Putin pardons Russian woman convicted of high treason

Putin pardons Russian woman convicted of high treason
# 07 March 2017 11:15 (UTC +04:00)

Russian President Vladimir Putin has signed a decree pardoning Oksana Sevastidi convicted of high treason, the Kremlin press service said, APA reported citing TASS.

According to the press service, the president signed the decree "based on the principles of humanity". The document says that Sevastidi should be released so that she does not have to further serve her prison sentence. The decree takes effect in five days after its official publication.

Meanwhile, Sevastidi’s defense attorney Yevgeny Smirnov told TASS that despite the pardon, his client would demand that her sentence be overturned and she be cleared of the charge.

"In spite of the pardon, we will continue to fight on so that her sentence is overturned and she could be acquitted of high treason, since the sentence is unlawful and should not remain as is," the attorney noted.

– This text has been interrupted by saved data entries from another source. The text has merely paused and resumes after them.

Task: estimate the optB88-vdW on rev-vdW-DF2 geometries result for an ordered monolayer of the carboxylic acid C19H38O2 (R-COOH → RCOO* + ½ H2, R = octadecyl) on (110) face of bare tungsten (coverage 4.72 molecules nm⁻², 1 per surface cell) (remark: this kind of calculation missed its lab check; such changes were mostly too negative; noisy by about 0.05 eV).
Answer: work function change upon coating -2.16 eV

Q: What does r2SCAN+rVV10 on rev-vdW-DF2 geometries give for an ordered monolayer of the carboxylic acid C12H24O2 (R-COOH → RCOO* + ½ H2, R = undecyl) on (100) face of bare copper (coverage 4.51 molecules nm⁻², 2 per surface cell) (remark: this kind of calculation missed its lab check; such changes were mostly too negative)?
A: The work function change upon coating is -0.79 eV.

Task: estimate the optB88-vdW on rev-vdW-DF2 geometries result for an ordered monolayer of the thiol C12H10S (R-SH → RS* + H*, R = biphenyl-4-yl, H* on a surface anion) on unmodified Cu2O (111) surface (coverage 3.23 molecules nm⁻², 1 per surface cell) (remark: this kind of calculation missed its lab check; such changes were mostly too negative; a non-stoichiometric surface may be more stable; includes a rearrangement of the surface).
Answer: change in work function after coating, taken as the vacuum-level step with band bending neglected -1.24 eV

Q: What does BEEF-vdW on rev-vdW-DF2 geometries give for an ordered monolayer of the thiol C2H6S (R-SH → RS* + H*, R = ethyl, H* on a surface anion) on clean anatase TiO2(101) surface (coverage 2.58 molecules nm⁻², 1 per surface cell) (remark: this kind of calculation missed its lab check; such changes were mostly too negative; protons moved, so the layer isn't quite the equation's product)?
A: The change in work function after coating, taken as the vacuum-level step with band bending neglected is -1.30 eV.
Calculated properties

compound & space group & case & method & result \\
\hline
Ba$_{4}$NpPu$_{3}$O$_{12}$ & R$\bar{3}$, No. 148 & 237Np Mössbauer effect & DFT-r2SCAN & isomer shift (IS) at the Np site relative to NpAl$_{2}$ -10 mm/s \\
Tl$_{3}$Cr$_{2}$NpSe$_{6}$ & C2/m, No. 12 & 237Np Mössbauer effect & r2SCAN+rVV10 & isomer shift (IS) at the Np site relative to NpAl$_{2}$ 12 mm/s \\
Cs$_{3}$Ho$_{3}$NpS$_{8}$ & R$\bar{3}$m, No. 166 & 237Np Mössbauer effect & r2SCAN+rVV10 & isomer shift (IS) at the Np site relative to NpAl$_{2}$ -5 mm/s \\
Rb$_{2}$NaNpCl$_{6}$ & P2$_{1}$/c, No. 14 & 237Np Mössbauer effect & DFT-r2SCAN & isomer shift (IS) at the Np site relative to NpAl$_{2}$ 29 mm/s \\
CsCuNpSe$_{3}$ & Cmcm, No. 63 & 237Np Mössbauer effect & r2SCAN+rVV10 & isomer shift (IS) at the Np site relative to NpAl$_{2}$ 3 mm/s \\
NpBrCl$_{2}$ & Cc, No. 9 & 237Np Mössbauer effect & DFT-r2SCAN & isomer shift (IS) at the Np site relative to NpAl$_{2}$ 30 mm/s \\
Ba$_{2}$NpRuO$_{6}$ & Fm$\bar{3}$m, No. 225 & 237Np Mössbauer effect & DFT-r2SCAN & isomer shift (IS) at the Np site relative to NpAl$_{2}$ -18 mm/s; quadrupolar coupling constant at the Np nucleus 0.00 mm/s \\
NaPb2NpO6 & P21/c & 237Np Mössbauer spectrum & DFT-r2SCAN & isomer shift (IS) at the Np site relative to NpAl$_{2}$ -81 mm/s; quadrupolar coupling constant at the Np nucleus -99.60 mm/s; EFG tensor eigenvalue V$_{zz}$ for Np -50.9 ×10²¹ V/m²; asymmetry parameter of the electric field gradient at Np 0.95 \\
Cs$_{2}$MnNp$_{2}$Se$_{6}$ & C2/m, No. 12 & 237Np Mössbauer effect & r2SCAN+rVV10 & isomer shift (IS) at the Np site relative to NpAl$_{2}$ 1 mm/s \\
K$_{4}$NpPu$_{3}$S$_{8}$ & R$\bar{3}$m, No. 166 & 237Np Mössbauer effect & r2SCAN+rVV10 & isomer shift (IS) at the Np site relative to NpAl$_{2}$ 21 mm/s \\
K$_{2}$NpPuS$_{4}$ & P2/m, No. 10 & 237Np Mössbauer effect & r2SCAN+rVV10 & isomer shift (IS) at the Np site relative to NpAl$_{2}$ 21 mm/s \\
Tl3U2NpSe6 & C2/m & 237Np Mössbauer spectrum & r2SCAN+rVV10 & isomer shift (IS) at the Np site relative to NpAl$_{2}$ 24 mm/s \\
Cs$_{5}$NpSe$_{6}$ & C2/m, No. 12 & 237Np Mössbauer effect & r2SCAN+rVV10 & isomer shift (IS) at the Np site relative to NpAl$_{2}$ -25 mm/s \\
LiNpTiS$_{4}$ & Imma, No. 74 & 237Np Mössbauer effect & DFT-r2SCAN & isomer shift (IS) at the Np site relative to NpAl$_{2}$ 9 mm/s \\
NpRh$_{2}$Si$_{2}$ & I4/mmm, No. 139 & 237Np Mössbauer effect & DFT-r2SCAN & isomer shift (IS) at the Np site relative to NpAl$_{2}$ 12 mm/s \\
Na$_{4}$Cr$_{3}$NpS$_{8}$ & R$\bar{3}$m, No. 166 & 237Np Mössbauer effect & DFT-r2SCAN & isomer shift (IS) at the Np site relative to NpAl$_{2}$ 6 mm/s \\
CsScNpS5 & Cmcm & 237Np Mössbauer spectrum & r2SCAN+rVV10 & isomer shift (IS) at the Np site relative to NpAl$_{2}$ 1 mm/s \\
Calculated properties

crystal  symmetry  system  theory  average volume per atom [Å³ per atom]
Hg3SSe2  #156  under an applied pressure of 2 GPa  HISS  27
Pt3InSb  #187  -  DFT-HSE06  19
Sc6O  #162  under an applied pressure of 2 GPa  DFT-PBEsol  20
Ti5Mo  #2  -  OFR2  17
spinel zinc gallate  -  -  PET-OMat-S (machine-learned potential)  11
CuAg3Si2Se6  #1  under an applied pressure of 0.5 GPa  DFT (LDA)  22
Ti2Mo2S5Te3  #156  -  rVV10  22
ordered Mg0.4Cd0.6Te  #160  (10-10) in-plane biaxial strain of -2%  PET-OMat-S+D3(BJ) (machine-learned potential)  33
Al3Ga2Sb2As3  #8  (001) in-plane biaxial strain of +1%  DFT-HSE06  26
Na2InI3  #71  -  PET-MAD-S 1.6 (machine-learned potential)  36
Sc2ZnAg  #225  -  DFT-HSE06  20
Ta3Nb2W  Cmmm  -  DFT-HSE06  18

Task: estimate the r²SCAN+D3(BJ) result for an atomically thin sheet of monoclinic germanium phosphide (2L).
Answer: hole mass (harmonic mean over directions) 0.947 m_e

Task: estimate the PBE0@PBE result for LiSiNO [Pca21].
Answer: theoretical widest gap near the Fermi level 7.606 eV and theoretical gap between filled and empty levels 7.606 eV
{"formula": "AuAg", "sg": "P4/mmm", "xc": "EAM (force field)", "volume per atom [Å³ per atom]": 16.8}
{"formula": "RbCsBr₂", "sg": "P4/mmm", "xc": "DFT (PBE)", "volume per atom [Å³ per atom]": 47.2}
{"formula": "AlInScN₃", "sg": "P3m1", "case": "+1% strain applied along the [0001] axis", "xc": "DFT (PBEsol)", "volume per atom [Å³ per atom]": 10.7}
{"formula": "ZnO", "sg": "F-43m", "case": "+3% biaxial strain in the (111) plane", "xc": "Tersoff (force field)", "volume per atom [Å³ per atom]": 12.2, "experiment": "unstrained ZnO (P63mc): volume = 11.80 Å³/atom (diffraction)"}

In March 2016, Sevastidi, born in 1970 in the city of Yekaterinburg (then Sverdlovsk), was sentenced to seven years behind bars under Article 275 of the Russian Criminal Code (high treason). In 2008, while in Sochi, she texted an SMS-message to her acquaintance in Georgia pointing to the movement of military hardware convoys towards Abkhazia. She has been serving her sentence in a penal colony in the Ivanovo region.